Excerpted passage >>
┄┄┄┄┄┄┄┄┄┄
Prove $\frac{\partial ln|X|}{\partial X_{ij}}=tr[X^{-1} \frac{\partial X}{\partial X_{ij}}]$ not using adjoint.

292 Views Asked by At

As part of proving this: Prove $\frac{\partial \rm{ln}|X|}{\partial X} = 2X^{-1} - \rm{diag}(X^{-1})$.

Prove

$$\frac{\partial \ln \lvert X \rvert}{\partial X_{ij}}=\text{tr} \left[X^{-1} \frac{\partial X}{\partial X_{ij}} \right]$$ where $\forall \ p \ \in \ \mathbb{N}, \ X \ \in \ \mathbb{R}^{p \times p}, \ $ X is a positive definite matrix.

In words: derivative of logarithm of determinant of a matrix is trace of (inverse times derivative of matrix) and then each derivative is with respect to each entry of the matrix

Condition: Do not use adjoint. For adjoint: Prove $\frac{\partial ln|X|}{\partial X_{ij}}=tr[X^{-1} \frac{\partial X}{\partial X_{ij}}]$ using adjoint.

Note: just in case any of this notation seems wrong or or something, see matrix cookbook: p.15's (141), p.9's (57) and p.8's (43)
┄┄┄┄┄┄┄┄┄┄
Answer the following from the forum post on the derivative of the logarithm of a determinant.
1. What kind of matrix is X said to be?
2. What must not be used in the proof, according to the line that starts with "Condition"?
3. Which three pages of the matrix cookbook does the note mention?

Data block >>
┄┄┄┄┄┄┄┄┄┄
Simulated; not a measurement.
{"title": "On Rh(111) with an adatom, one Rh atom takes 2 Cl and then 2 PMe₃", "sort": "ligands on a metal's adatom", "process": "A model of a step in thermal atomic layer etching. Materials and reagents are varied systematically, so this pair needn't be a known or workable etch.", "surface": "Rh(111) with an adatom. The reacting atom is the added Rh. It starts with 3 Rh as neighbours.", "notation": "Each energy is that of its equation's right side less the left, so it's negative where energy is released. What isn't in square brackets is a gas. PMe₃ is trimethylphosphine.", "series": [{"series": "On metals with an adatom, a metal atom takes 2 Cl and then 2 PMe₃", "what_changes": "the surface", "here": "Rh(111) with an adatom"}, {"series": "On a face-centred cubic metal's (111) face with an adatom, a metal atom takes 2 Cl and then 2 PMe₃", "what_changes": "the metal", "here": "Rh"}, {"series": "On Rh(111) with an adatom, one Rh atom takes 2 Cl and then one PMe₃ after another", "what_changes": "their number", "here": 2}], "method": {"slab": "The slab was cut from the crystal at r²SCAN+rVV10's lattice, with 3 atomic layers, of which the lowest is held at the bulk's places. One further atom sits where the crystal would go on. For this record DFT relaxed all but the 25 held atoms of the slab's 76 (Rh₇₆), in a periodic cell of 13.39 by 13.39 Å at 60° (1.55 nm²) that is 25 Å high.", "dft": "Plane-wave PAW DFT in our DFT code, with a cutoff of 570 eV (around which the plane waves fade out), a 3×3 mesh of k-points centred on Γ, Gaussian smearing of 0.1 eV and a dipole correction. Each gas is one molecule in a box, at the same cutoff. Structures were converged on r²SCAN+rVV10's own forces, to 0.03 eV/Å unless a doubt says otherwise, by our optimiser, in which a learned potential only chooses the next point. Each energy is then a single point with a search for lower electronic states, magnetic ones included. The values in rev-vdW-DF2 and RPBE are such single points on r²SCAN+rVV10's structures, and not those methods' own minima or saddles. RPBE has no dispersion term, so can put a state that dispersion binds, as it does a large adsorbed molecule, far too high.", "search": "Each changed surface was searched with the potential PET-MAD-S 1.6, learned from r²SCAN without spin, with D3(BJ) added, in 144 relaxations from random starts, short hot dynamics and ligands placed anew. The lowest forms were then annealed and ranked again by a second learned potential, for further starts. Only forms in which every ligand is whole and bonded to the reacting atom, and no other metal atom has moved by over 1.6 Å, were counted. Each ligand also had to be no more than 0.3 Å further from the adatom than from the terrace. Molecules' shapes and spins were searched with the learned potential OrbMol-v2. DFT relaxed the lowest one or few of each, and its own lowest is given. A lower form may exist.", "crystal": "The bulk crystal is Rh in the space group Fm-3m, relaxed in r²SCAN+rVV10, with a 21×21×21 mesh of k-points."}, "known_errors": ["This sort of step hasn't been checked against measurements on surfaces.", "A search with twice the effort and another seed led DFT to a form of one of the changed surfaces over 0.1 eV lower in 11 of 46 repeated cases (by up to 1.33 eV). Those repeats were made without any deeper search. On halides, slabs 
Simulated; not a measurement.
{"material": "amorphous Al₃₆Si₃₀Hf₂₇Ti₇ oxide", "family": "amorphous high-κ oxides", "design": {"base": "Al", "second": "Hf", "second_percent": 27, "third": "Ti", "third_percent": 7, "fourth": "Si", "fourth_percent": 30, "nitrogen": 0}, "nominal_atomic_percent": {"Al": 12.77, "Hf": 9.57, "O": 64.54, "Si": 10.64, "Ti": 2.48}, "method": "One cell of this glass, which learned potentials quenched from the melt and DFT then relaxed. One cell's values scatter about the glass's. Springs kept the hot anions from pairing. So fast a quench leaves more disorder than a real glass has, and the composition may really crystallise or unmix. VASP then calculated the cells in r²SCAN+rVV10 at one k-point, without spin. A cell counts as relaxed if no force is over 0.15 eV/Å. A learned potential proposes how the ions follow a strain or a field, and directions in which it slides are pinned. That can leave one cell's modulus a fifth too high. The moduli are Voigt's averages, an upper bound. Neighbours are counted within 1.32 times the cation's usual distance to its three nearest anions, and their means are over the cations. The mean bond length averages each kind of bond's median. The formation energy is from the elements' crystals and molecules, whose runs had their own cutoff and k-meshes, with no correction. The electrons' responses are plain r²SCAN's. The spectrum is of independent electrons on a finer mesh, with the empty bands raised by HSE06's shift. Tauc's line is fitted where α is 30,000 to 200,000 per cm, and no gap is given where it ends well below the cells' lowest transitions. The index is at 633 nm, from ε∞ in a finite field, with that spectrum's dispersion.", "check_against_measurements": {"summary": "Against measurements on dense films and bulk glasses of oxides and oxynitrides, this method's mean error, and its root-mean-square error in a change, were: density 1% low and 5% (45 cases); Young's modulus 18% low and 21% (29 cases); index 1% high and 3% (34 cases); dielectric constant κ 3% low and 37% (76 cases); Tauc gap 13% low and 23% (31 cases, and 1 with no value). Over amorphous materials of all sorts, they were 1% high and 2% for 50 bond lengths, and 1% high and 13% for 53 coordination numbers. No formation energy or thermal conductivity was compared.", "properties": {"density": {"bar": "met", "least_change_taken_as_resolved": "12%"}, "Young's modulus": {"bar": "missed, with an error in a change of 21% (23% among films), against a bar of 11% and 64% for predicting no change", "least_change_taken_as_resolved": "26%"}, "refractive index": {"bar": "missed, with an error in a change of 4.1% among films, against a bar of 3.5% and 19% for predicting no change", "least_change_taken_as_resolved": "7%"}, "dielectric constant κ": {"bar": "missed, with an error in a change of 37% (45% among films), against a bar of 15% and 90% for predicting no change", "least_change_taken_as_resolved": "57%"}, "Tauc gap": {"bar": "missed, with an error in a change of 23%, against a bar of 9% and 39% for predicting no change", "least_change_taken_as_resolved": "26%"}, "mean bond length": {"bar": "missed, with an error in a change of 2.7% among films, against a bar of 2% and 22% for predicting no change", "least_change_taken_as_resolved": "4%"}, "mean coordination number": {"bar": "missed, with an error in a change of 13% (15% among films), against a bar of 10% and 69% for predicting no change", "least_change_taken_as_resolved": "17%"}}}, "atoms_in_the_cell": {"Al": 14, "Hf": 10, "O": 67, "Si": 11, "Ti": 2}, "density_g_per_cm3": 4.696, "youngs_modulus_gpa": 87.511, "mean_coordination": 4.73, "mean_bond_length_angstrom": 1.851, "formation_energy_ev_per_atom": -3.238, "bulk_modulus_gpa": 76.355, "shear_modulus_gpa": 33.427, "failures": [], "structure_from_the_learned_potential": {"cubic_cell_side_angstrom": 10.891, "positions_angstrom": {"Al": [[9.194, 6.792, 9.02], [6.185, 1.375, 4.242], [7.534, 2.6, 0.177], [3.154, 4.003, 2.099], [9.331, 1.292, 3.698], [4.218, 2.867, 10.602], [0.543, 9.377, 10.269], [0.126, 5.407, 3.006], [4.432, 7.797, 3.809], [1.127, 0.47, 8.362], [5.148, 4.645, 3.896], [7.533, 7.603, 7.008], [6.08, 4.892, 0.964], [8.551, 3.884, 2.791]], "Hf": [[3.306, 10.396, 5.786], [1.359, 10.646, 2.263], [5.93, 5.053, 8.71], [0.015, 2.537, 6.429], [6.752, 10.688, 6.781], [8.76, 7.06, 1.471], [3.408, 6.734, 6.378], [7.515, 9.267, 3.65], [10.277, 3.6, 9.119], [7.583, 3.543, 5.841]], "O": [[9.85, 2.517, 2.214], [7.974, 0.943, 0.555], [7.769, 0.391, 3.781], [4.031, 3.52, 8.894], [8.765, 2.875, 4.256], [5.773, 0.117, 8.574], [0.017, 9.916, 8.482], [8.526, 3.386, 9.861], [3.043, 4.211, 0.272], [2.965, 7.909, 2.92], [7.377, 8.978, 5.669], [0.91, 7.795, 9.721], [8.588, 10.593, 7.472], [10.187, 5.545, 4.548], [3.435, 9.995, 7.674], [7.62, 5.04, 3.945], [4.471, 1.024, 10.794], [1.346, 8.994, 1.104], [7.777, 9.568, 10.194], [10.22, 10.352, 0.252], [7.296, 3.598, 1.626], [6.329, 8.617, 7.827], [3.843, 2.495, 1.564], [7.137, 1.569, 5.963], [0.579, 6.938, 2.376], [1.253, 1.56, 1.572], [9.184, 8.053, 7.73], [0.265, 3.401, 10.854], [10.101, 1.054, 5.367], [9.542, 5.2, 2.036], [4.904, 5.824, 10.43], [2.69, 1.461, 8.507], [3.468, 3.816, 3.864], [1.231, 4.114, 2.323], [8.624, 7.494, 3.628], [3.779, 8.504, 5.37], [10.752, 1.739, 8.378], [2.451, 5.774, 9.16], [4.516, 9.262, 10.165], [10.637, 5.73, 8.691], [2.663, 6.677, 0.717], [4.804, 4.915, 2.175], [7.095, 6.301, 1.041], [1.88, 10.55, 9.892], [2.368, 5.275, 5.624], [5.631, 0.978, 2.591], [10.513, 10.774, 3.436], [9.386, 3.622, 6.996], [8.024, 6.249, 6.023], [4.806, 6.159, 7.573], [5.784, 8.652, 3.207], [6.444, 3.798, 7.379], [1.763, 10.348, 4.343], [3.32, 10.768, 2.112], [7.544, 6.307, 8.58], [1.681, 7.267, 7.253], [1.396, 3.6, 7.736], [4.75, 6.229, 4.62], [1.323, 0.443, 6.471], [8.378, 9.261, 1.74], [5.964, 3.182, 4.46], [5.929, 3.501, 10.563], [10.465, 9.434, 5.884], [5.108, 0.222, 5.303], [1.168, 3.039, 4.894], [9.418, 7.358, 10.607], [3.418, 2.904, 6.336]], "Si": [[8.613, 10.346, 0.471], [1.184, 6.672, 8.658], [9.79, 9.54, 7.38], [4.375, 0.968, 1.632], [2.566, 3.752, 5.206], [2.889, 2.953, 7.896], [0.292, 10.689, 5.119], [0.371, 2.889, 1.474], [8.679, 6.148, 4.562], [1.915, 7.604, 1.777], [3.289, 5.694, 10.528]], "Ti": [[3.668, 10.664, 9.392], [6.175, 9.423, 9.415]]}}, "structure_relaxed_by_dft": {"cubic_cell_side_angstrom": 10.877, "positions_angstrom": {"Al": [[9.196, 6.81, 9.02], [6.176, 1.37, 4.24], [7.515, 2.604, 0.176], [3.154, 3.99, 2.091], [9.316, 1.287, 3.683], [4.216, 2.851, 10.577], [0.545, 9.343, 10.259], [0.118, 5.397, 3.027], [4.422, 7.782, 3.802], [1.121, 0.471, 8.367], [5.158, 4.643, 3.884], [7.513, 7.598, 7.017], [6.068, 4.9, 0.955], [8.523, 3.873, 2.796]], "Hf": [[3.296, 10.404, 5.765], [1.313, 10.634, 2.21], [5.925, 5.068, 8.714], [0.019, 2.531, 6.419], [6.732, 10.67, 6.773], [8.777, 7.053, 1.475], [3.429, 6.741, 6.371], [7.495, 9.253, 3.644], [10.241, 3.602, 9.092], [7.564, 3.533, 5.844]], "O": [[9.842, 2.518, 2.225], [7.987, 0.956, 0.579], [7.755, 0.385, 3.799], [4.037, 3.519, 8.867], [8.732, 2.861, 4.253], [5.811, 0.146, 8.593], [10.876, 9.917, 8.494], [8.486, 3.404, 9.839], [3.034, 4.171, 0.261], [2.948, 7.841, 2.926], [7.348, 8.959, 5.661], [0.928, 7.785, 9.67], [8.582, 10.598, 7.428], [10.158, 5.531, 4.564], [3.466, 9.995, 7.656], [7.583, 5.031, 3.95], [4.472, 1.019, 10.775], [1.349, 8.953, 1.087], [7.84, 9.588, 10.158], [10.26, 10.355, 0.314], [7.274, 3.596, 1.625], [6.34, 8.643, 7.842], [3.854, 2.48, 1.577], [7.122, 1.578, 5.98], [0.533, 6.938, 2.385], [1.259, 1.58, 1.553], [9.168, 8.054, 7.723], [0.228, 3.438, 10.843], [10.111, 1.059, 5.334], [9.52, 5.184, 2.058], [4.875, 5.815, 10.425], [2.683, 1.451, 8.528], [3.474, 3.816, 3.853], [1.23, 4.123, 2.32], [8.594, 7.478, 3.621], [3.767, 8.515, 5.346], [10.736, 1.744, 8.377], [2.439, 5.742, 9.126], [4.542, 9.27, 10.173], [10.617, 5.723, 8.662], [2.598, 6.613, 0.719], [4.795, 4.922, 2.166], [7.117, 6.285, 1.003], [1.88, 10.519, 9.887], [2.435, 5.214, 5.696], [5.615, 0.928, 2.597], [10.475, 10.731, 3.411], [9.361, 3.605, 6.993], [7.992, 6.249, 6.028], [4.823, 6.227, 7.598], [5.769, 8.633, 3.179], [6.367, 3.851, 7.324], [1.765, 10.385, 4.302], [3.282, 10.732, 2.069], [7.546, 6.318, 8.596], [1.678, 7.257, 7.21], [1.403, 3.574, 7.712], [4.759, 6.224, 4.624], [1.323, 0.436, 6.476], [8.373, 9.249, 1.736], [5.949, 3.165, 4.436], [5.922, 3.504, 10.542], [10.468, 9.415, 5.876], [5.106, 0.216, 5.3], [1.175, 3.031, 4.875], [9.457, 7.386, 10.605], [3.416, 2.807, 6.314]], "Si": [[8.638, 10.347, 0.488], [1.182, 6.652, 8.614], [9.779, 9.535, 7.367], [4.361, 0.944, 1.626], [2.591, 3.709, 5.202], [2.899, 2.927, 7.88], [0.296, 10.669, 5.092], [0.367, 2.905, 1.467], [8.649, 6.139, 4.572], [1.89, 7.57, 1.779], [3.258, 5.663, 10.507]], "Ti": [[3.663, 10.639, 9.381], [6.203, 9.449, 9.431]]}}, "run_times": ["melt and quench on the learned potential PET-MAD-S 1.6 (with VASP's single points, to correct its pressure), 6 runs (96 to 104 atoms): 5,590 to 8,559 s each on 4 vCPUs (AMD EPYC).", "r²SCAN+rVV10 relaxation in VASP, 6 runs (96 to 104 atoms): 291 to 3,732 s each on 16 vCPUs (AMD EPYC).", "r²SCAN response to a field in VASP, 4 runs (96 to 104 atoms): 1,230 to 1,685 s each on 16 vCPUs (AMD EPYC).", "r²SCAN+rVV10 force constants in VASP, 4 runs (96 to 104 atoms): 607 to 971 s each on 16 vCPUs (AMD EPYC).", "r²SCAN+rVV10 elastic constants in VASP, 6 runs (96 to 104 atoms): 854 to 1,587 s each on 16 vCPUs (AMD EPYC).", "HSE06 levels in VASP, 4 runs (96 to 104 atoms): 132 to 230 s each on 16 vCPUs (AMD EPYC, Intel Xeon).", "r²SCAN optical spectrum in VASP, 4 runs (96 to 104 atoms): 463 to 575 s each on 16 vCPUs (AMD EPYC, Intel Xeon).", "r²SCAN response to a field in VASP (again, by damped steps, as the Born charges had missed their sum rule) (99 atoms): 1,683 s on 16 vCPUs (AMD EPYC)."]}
┄┄┄┄┄┄┄┄┄┄
Problem solution >>
1. A positive definite matrix.
2. The adjoint.
3. Pages 15, 9 and 8.